How much can really a static or moving image tell us? Can we really give an absolute judgement with or without context of such scenes? Loznitsa deals with this question and allows us to make a judgement on the images of a group of tourists that walk among what was once a concentration camp for Jewish people in World War II. During the footage we see in fixed long shots the tourists watching loosely the different scenarios that once were witness of the horror of genocide; we see them taking almost random pictures of places that seem to have an historic value, posing to the camera trying to get that memory to relate to them.
It’s during this point where the doubt and indignation for the banality seen of the film leads us to the great question, how much reality is transmitted in those images? Is the banality really shown in the tourist or from the editing of the filmmaker? The first minutes where we have no background seem to indicate a sentence from the director to his characters, where their attitude seems to imply they’re dealing with any touristic attraction, like the beach or a museum of a famous character. While only the black and white represents some solemnity, that is contrasted with the image of a boy with a t-shirt with “Cool Story Bro” printed in the fabric. And it is there where doubt arises on the discourse that Loznitsa wants to make. Is it really the camera showing in a natural way the images of people that seem to be in a fun house of horror? Or is it there an intentionality to show it that way?

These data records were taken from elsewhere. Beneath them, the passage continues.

α-quartz SiO2 [P3221], C on Si's site next to F on O's site, charge -1, atom: Si with 1 F at 1.66 Å, 3 O at 1.66 to 1.74 Å and 1 C at 2.15 Å, 1.1 Å from the defect by r²SCAN => Bader charge of Si (ground state) 3.15 e, change in the Bader charge of Si (from the perfect crystal) -0.08 e
gas-phase dissociative ionization e⁻ + Ru(PMe3) → Ru⁺ + PMe3 + 2 e⁻ by r2SCAN-D4//ωB97X-D3(BJ) (remark: not checked against measurements; an atom's spin-orbit lowering may be too small) => thermochemical threshold energy at 0 K 9.06 eV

Calculated properties

Formula & Space group & Theory & Result & expt. \\
\hline
zinc-blende HfC & - & GGA-PBE & lattice constant a 5.041 Å; density 9.880 g/cm³; mean distance to the nearest neighbour 2.183 Å; shortest distance between two atoms 2.183 Å & HfC (Fm-3m): density = 12.7 g/cm³ (ceramic, 298 K) \\
KSbSe2 & P2/c & GGA-PBE & lattice constant a 6.685 Å; lattice constant b 6.631 Å; lattice constant c 13.54 Å & - \\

Computed values

## ZrSi2 [Cmcm]
DFT-LDA results
cell volume per atom: 16.1 A^3/atom
lab value: volume 16.71 Å³/atom (diffraction)

## Al3Ti5C [P6_3/mcm]
PET-OMAD-S (machine-learned potential) results
lowest zone-centre optic mode frequency (negative when imaginary): 57.95 cm⁻¹

## Nb3Mo3GaGe [R3]
PET-OMAD-S (machine-learned potential) results
K_0: 188 GPa

## C12H6N2O2S [P21/c], at 6 GPa
DFT-LDA results
calculated VBM–CBM gap: 1.48 eV

## Zr2C3 [Cmcm]
vdW-DF3-opt1 results
D(E) averaged from about 0.2 eV below to about 0.2 eV above E_F: 0.179 states/eV per atom

## Ni3P2 [P-4m2], +2% uniaxial strain along [100]
r2SCAN meta-GGA results
D(E) averaged from about 0.2 eV below to about 0.2 eV above E_F: 0.726 states/eV per atom
E(ε) − E(0): 1.762 meV/atom
uniaxial normal stress (compression negative): 1.930 GPa

## Al4NiCoRu2 [P4/mmm]
MACE-MPA-0 (machine-learned potential) results
C44: 108.4 GPa
Poisson's ratio from the Hill-averaged bulk and shear moduli: 0.250
polycrystalline P-wave velocity: 6.830 km s⁻¹
polycrystalline transverse sound velocity: 3.944 km s⁻¹
θ_D from elastic constants: 557.2 K

## LaRuSnSi [P21/m]
DFT (PBEsol) results
K_0: 110 GPa

## Ga5B2P4Sb3 [R3m]
DFT (PBEsol) results
formation energy: -0.08 eV per atom

## NbLu2NaO6 [R3], R3 ordering, 75% unlike pairs
r2SCAN meta-GGA results
energy per atom referenced to the R3-ordered phase with 100% unlike pairs: -15.22 meV/atom

## HgAg2GeS2Te2 [Aem2]
PET-OMat-S (machine-learned potential) results
highest Γ-point phonon frequency of the simulation cell: 335.5 cm⁻¹
ΔE vs. Fmm2 order: -3.184 meV/atom

## LiGeBiSe3 [P3m1]
GAM results
electron effective mass m*: 0.33 m0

{"formula": "Al(C2H5)(acetylacetonate) adsorbed on Al/Ir-terminated IrAl(110)", "case": "acac: acetylacetonate", "xc": "rev-vdW-DF2", "r_max(Al–O), adsorbate-internal bonds [Å]": 1.88, "r_max(C–O), adsorbate-internal bonds [Å]": 1.46}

Task: estimate the DFT-PBEsol result for a TlCdBr3(001) slab (Pnma) (7.6 Å thin film).
Answer: E_surf 0.11 J/m2

Experiment gives undoped InGaO3 (β-Ga2O3 type, C2/m) a band gap of 3.3 eV (approximate).
Task: estimate the DFT-HSE06 result for a tellurium dopant on a gallium site in InGaO3 II (7.14% Te doping) (remark: doubtful: the k-mesh, or the interpolation on it, may be too coarse).
Answer: computed largest energy gap near the Fermi level 2.072 eV

Q: What does PET-MAD-S 1.6 (machine-learned potential) give for V3Si2 (P4/mbm) (remark: without LO-TO splitting)?
A: The highest Γ-point phonon frequency is 523 1/cm.

Task: estimate the r2SCAN+SOC result for Zr substituting for Ta (16-fold site) in Ta (P63/mmc) (1 in 36).
Answer: DOS near EF (about ±0.4 eV) 0.813 states/eV per atom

DFT results

PBEsol gives ZrO2:Y (Pca2₁, 6.25% cation-site substitution, 1.56% of O sites vacant for charge balance) ((001) film at -3% biaxial strain, one quasi-random Zr30Y2O63 cell, single domain, axis 1 the long one and 3 along the polarization as counted from fluorite) (remark: not checked against measurements) a stiffness coefficient C44 of 79 GPa, a stiffness coefficient C55 of 84 GPa and a stiffness coefficient C66 of 128 GPa.

r2SCAN gives Pca2₁ Hf0.5Zr0.5O2 with an uncompensated oxygen-vacancy concentration of 1.56% of the O sublattice ((111) film at +2% biaxial strain, one quasi-random Hf16Zr16O63 cell, single domain, axis 1 the long one and 3 along the polarization as counted from fluorite) (remark: not checked against measurements) a stiffness coefficient C44 of 84 GPa, a stiffness coefficient C55 of 66 GPa and a stiffness coefficient C66 of 110 GPa.

LDA gives Pca21-phase Hf0.5Zr0.5O2 doped with 6.25% Gd and 6.25% Sc (cation-site basis) and containing 3.12% compensating O vacancies (O-site basis) (stress-free, one quasi-random Hf14Zr14Gd2Sc2O62 cell, single domain, axis 1 the long one and 3 along the polarization as counted from fluorite) (remark: not checked against measurements; the polar phase is strongly distorted) a stiffness coefficient C44 of 63 GPa, a stiffness coefficient C55 of 58 GPa and a stiffness coefficient C66 of 87 GPa.

PBEsol gives Hf0.5Zr0.5O2:Y (Pca2₁, 6.25% cation-site substitution, 1.56% of O sites vacant for charge balance) ((111) film at +2% biaxial strain, one quasi-random Hf15Zr15Y2O63 cell, single domain, axis 1 the long one and 3 along the polarization as counted from fluorite) (remark: not checked against measurements) a stiffness coefficient C44 of 73 GPa, a stiffness coefficient C55 of 54 GPa and a stiffness coefficient C66 of 93 GPa.

r2SCAN+rVV10 predicts that Hf0.5Zr0.5O2:Mg (Pca2₁, 6.25% cation-site substitution, 3.12% of O sites vacant for charge balance) (stress-free, one quasi-random Hf15Zr15Mg2O62 cell, single domain, axis 1 the long one and 3 along the polarization as counted from fluorite) (remark: not checked against measurements) has a stiffness coefficient C44 of 76 GPa, a stiffness coefficient C55 of 78 GPa and a stiffness coefficient C66 of 104 GPa.

PBEsol gives HfO2:Mg (Pca2₁, 3.12% cation-site substitution, 1.56% of O sites vacant for charge balance) ((001) film at -3% biaxial strain, one quasi-random Hf31MgO63 cell, single domain, axis 1 the long one and 3 along the polarization as counted from fluorite) (remark: not checked against measurements) a stiffness coefficient C44 of 89 GPa, a stiffness coefficient C55 of 100 GPa and a stiffness coefficient C66 of 144 GPa.

r2SCAN gives HfO2:(La,F) in the polar Pca2₁ phase, 6.25% cation-site La and 3.12% anion-site F (stress-free, one quasi-random Hf30La2O62F2 cell, single domain, axis 1 the long one and 3 along the polarization as counted from fluorite) (remark: not checked against measurements) a stiffness coefficient C44 of 89 GPa, a stiffness coefficient C55 of 79 GPa and a stiffness coefficient C66 of 119 GPa.

PBEsol predicts that polar orthorhombic (Pca21) HfO2 with uncompensated vacancies on 6.25% of the O sites (stress-free, Hf32O60 cell, single domain, axis 1 the long one and 3 along the polarization as counted from fluorite) (remark: not checked against measurements) has a stiffness coefficient C44 of 89 GPa, a stiffness coefficient C55 of 91 GPa and a stiffness coefficient C66 of 132 GPa.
Calculated properties

At the r2SCANh level, Zn15Ge17As8P24 in P1, #1 (treated as non-magnetic) shows a V/N of 20.6 A^3/atom.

Austerlitz has been analyzed as a portrayal of horror as a commodity and the relation of man with its history, which is something that Loznitsa explores in his filmography, but it’s also pertinent to point to the depersonalization of the people moving in front of the camera, reducing it all to masses with an undefined face, which seem to condemn they all from the beginning. It’s possible that everything said until now can be reduced to a simple question: Does Loznitsa and the spectators feel morally superior to the people being filmed?